13. The 1st – 5th Respondents state that vide a letter reference No. KEBS/HQ/MS/9/1/9, dated 17th September, 2018 the KEBS informed the DCI and the Agency that rice samples marked BS201830353, BS201830357, BS201830360, BS201830361 BS201830362, BS201830363, BS201830365, BS201830366, BS201830372 and BS201830371 had failed in grading and therefore should not be released to the owner for sale in the market and should be condemned for destruction. (A copy of the letter was attached to replying affidavit of Joseph G. Ng’ang’a and marked ‘JGN – 1’)
14. The Respondents further aver that vide another letter dated 17th September, 2018 referenced KEBS/HQ/MS/9/1/9/8 the KEBS informed the 3rd Respondent that rice samples marked BS201830358, BS201830364, BS201830367, BS201830368, BS201830369 and BS201830370 had complied and the rice should be released to the owner for sale in the market. (A copy of the letter was attached to the said affidavit and marked ‘JGN 2’.)
15. The Respondents state and maintain that the rice samples aforesaid which have failed in grading should not be released for public consumption but ought to be destroyed. They allege that the release of the condemned rice to the public will contravene the provisions of Article 43 (1) (c) of the Constitution of Kenya which protects every person’s right to adequate food of acceptable quality.

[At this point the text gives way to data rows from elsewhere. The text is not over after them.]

Zr8Rh2CuAg (Pmma)

This crystal was built from Hf4RhCu (Cmmm) by replacing Hf by Zr, then making a 2 + 2 superlattice of Cu and Ag (100) planes ({110} on the underlying tetragonal axes).

VASP relaxed the cell in r2SCAN, with PBE PAW potentials (Cu, Zr_sv, Rh_pv, Ag), a 500 eV cutoff, Gaussian smearing of 0.1 eV. A copy was also relaxed with PBEsol (GPAW) and the machine-learned potential PET-OMAD-S.

Computing times, on virtual CPUs of a shared Intel Xeon server
Method | k-points | One run
r2SCAN (VASP) | 7×4×3 | not given
r2SCAN (GPAW) | 7×4×3 | 36 min on 8 CPUs
PBEsol (GPAW) | 7×4×3 | 12 min on 8 CPUs
PET-OMAD-S | n/a | under 1 s on 1 CPU
One run is the wall time to compute the 24-atom cell from scratch, at fixed geometry with those k-points, plus any analysis of its bands, orbitals and charges, which differs between methods.

The density of states is a broadened average over interpolated bands, and can be 20% or more from the value at the Fermi level itself. The k-mesh alone can make changes of about 3% in the density of states, so its trend here is hardly resolved.

Property | Method and value
Formation energy (eV/atom) | r2SCAN gives −0.355, PBEsol gives −0.347, PET-OMAD-S gives −0.330
Volume per atom (Å³) | r2SCAN gives 19.74, PBEsol gives 19.12, PET-OMAD-S gives 19.11
Bulk modulus (GPa) | PET-OMAD-S gives 122
Density of states within 0.4 eV of E_F (states/eV per atom) | r2SCAN gives 0.62, PBEsol gives 0.66

It has no band gap in r2SCAN.

At 0 K, PET-OMAD-S finds no imaginary vibration in a supercell of 48 atoms.

{"space_group": "Pmma (No. 51)", "abc_angstrom": [10.855, 4.681, 9.326], "angles": [90, 90, 90], "sites": [["Ag", "2f", 0.75, 0.5, 0.1237], ["Cu", "2f", 0.25, 0.5, 0.3736], ["Rh", "2e", 0.25, 0, 0.1243], ["Rh", "2e", 0.25, 0, 0.6259], ["Zr", "4i", 0.5923, 0, 0.1258], ["Zr", "4i", 0.0973, 0, 0.3757], ["Zr", "4j", 0.0943, 0.5, 0.1305], ["Zr", "4j", 0.0957, 0.5, 0.6198]]}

Tetragonal Nb8Os from first principles

This crystal was built from Nb8Ru (I4/mmm) by replacing Ru by Os.

r2SCAN: meta-GGA DFT (VASP), gave the structure
PBEsol: plane-wave DFT (GPAW), relaxed for itself
PET-OMat-S: machine-learned potential, relaxed for itself

Computing times, on virtual CPUs of a shared Intel Xeon server
Method | k-points | One run
r2SCAN (VASP) | 10×10×10 | not given
r2SCAN (GPAW) | 10×10×10 | 20 min on 8 CPUs
PBEsol (GPAW) | 10×10×10 | 6.8 min on 8 CPUs
MN12-L (VASP) | 10×10×10 | not given
SCAN (VASP) | 10×10×10 | not given
PET-OMat-S | n/a | under 1 s on 1 CPU
One run is the wall time to compute the 9-atom cell from scratch, at fixed geometry with those k-points, plus any analysis of its bands, orbitals and charges, which differs between methods.

The density of states is a broadened average over interpolated bands, and can be 20% or more from the value at the Fermi level itself.

Tetragonal, I4/mmm (No. 139), with a = 9.811 Å, c = 3.258 Å
Nb 8h (0.337, 0.337, 0), 8i (0, 0.331, 0)
Os 2a (0, 0, 0)

Method | Volume per atom (Å³) | Bulk modulus (GPa) | Density of states at E_F (states/eV per atom)
r2SCAN | 17.43 | n/a | 0.99
PBEsol | 16.94 | n/a | 0.95
PET-OMat-S | 17.79 | 191 | n/a

It has no band gap in r2SCAN, and the states at the Fermi level are mainly Nb d.

At 0 K, PET-OMat-S finds no imaginary vibration in a supercell of 36 atoms.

Crystal record: Zr3Nb3Hg2 (R-3)

This crystal was modelled from Zr3Au (Pm-3n) by replacing Au by Hg, then making a 2 + 2 superlattice of Zr and Nb (111) planes.

Method
Quantum ESPRESSO relaxed the cell in PBEsol, with GBRV 1.5 ultrasoft PBEsol pseudopotentials, cutoffs of 40 Ry for the orbitals and 320 Ry for the density, and Gaussian smearing of 0.1 eV. A copy was also relaxed with the machine-learned potential SevenNet-0.

Computing times, on virtual CPUs of a shared server
Method | k-points | One run
PBEsol (Quantum ESPRESSO) | 5×5×5 | 4.4 min on 8 CPUs
SevenNet-0 | n/a | under 1 s on 1 CPU
One run is the wall time to compute the 16-atom cell from scratch, at fixed geometry with those k-points, plus any analysis of its bands, orbitals and charges, which differs between methods.

The density of states is a broadened average over interpolated bands, and can be 20% or more from the value at the Fermi level itself.

Properties
Property | Method and value
Formation energy (eV/atom) | PBEsol gives −0.104, SevenNet-0 gives 0.022
Volume per atom (Å³) | PBEsol gives 19.42, SevenNet-0 gives 20.40
Bulk modulus (GPa) | SevenNet-0 gives 110
Density of states within 0.4 eV of E_F (states/eV per atom) | PBEsol gives 0.99

It has no band gap in PBEsol, and the states at the Fermi level are mainly Nb d and Zr d.

Stability
At 0 K, SevenNet-0 finds no imaginary vibration at the zone centre.

Structure
{"space_group": "R-3 (No. 148, hexagonal axes)", "abc_angstrom": [7.595, 7.595, 18.653], "angles": [90, 90, 120], "sites": [["Nb", "18f", 0.2488, 0.0079, 0.1283], ["Zr", "18f", 0.0761, 0.4133, 0.2874], ["Hg", "6c", 0, 0, 0.2519], ["Hg", "3a", 0, 0, 0], ["Hg", "3b", 0, 0, 0.5]]}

CaCoCu4O6 (Pmm2)

CaCoCu4O6 was built from SrCu2O3 (Pmmn) by replacing 50% of the Sr by Ca in an ordered pattern, then replacing Sr by Pb, then replacing Pb by Co.

Method
We optimised the atoms and lattice with plane-wave PBEsol in VASP, keeping the symmetry. We then ran MVS (VASP) on the result. For comparison we relaxed it with the machine-learned potential PET-OMat-S.

Computing times, on virtual CPUs of a shared Intel Xeon server
Method | k-points | One run
PBEsol (VASP) | 8×3×8 | 2.9 min on 8 CPUs
MVS (VASP) | 8×3×8 | 7.9 min on 16 CPUs
r2SCAN (VASP) | 8×3×8 | 26 min on 16 CPUs
HSE06 (VASP) | 4×2×5 | 55 min on 16 CPUs
PET-OMat-S | n/a | under 1 s on 1 CPU
One run is the wall time to compute the 12-atom cell from scratch, at fixed geometry with those k-points, plus any analysis of its bands, orbitals and charges, which differs between methods.

PBEsol often misses the gap of magnetic compounds like this one. MVS is the meta-GGA “made very simple”, a forerunner of SCAN. The spins were started parallel, and another order may lie lower.

Structure
data_CaCoCu4O6
_symmetry_space_group_name_H-M 'Pmm2'
_symmetry_Int_Tables_number 25
_cell_length_a 3.896
_cell_length_b 10.277
_cell_length_c 3.22
_cell_angle_alpha 90
_cell_angle_beta 90
_cell_angle_gamma 90
loop_
_atom_site_label
_atom_site_fract_x
_atom_site_fract_y
_atom_site_fract_z
O1 0 0.5 0.0319
O2 0.5 0 0.7527
O3 0 0.1831 0.6308
O4 0.5 0.3644 0.4508
Cu1 0 0.3469 0.3569
Cu2 0.5 0.1822 0.6471
Ca1 0 0 0.1665
Co1 0.5 0.5 0.8777

Properties
Formation energy (eV/atom): PBEsol gives −1.015
Spin moment per atom (μB): PBEsol gives 0.21, MVS gives 0.23
Volume per atom (Å³): PBEsol gives 10.74, PET-OMat-S gives 11.48
Bulk modulus (GPa): PET-OMat-S gives 84

It has no band gap in PBEsol, and the states at the Fermi level are mainly Co d, Cu d and O p. PBEsol+DMFT in the program w2dynamics has no result, as it moved more charge than its fixed density allows.

Stability
At 0 K, PET-OMat-S finds no imaginary vibration in a supercell of 48 atoms.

16. The 6th Respondent, the Kenya Bureau of Standards, opposed the petition vide Affidavit sworn by Caroline Outa Ogweno on 2nd November 2018. The deponent is the acting Director Market Surveillance, of the 6th Respondent. The KEBS case is that they tested the rice stored at the 7th Respondent’s warehouses. The samples tested were collected from Mitchell Cotts warehouses storing the different varieties of rice belonging to the Petitioner such as Hmalaya Pearl Biriyani, Shamiyana LG, Thai Biryani, S Riza Premium, T Riza Premium, U Zarah Premium, V Himalaya Pearl. (True copies of sample collection forms were attached to the said affidavit and marked ‘COO-1’). The 6th Respondent’s case is that the testing of the rice samples and withholding of the rice which failed to comply with the set standards is the Constitutional and Statutory mandate of the 6th Respondent among other state agencies to protect the right of consumers to health, safety and economic interests. The KEBS’ case is that part of the rice tested failed in terms of grading, and that this has an impact on the grade of the rice. The grade of the rice has an impact on the price of the rice. A higher grade attracts a higher price. A lower grade deserves a lower price. The KEBS’ case is that it is in the consumers’ economic interest to get value for their money. It would be unjust, unconstitutional and unconscionable for the consumers to pay a higher price for rice whose grade is much lower. The KEBS’ case is that it is necessary to hold onto the non-compliant rice until a decision is made with respect to its destruction or otherwise. KEBS identified the following rice belonging to the Petitioner to be good rice and should be released to the Petitioner for sale in the market. BS201830358, BS201830364, BS201830367, BS201830368, BS201830369, BS201830370, BS201831227, BS201831229, BS201831230, BS201831231, BS201831232, BS201831233, BS201831235, B201831236, BS201831237, BS201831238, BS201831241, BS201831242, BS2018312,4, BS201831243, BS201831246, BS201831249
17. KEBS’ case is that pursuant to the Standards Act at Section 14 B (5) any goods that fails to comply with the relevant Kenya Standard, shall be destroyed in accordance with section 14A. Accordingly, according to KEBS the following Rice, which did not conform to the set standards should be destroyed. BS201830353, BS201830357, BS201830360, BS201830361, BS201830362, BS201830363, BS20183065, BS201830366, BS201830371, BS201830372.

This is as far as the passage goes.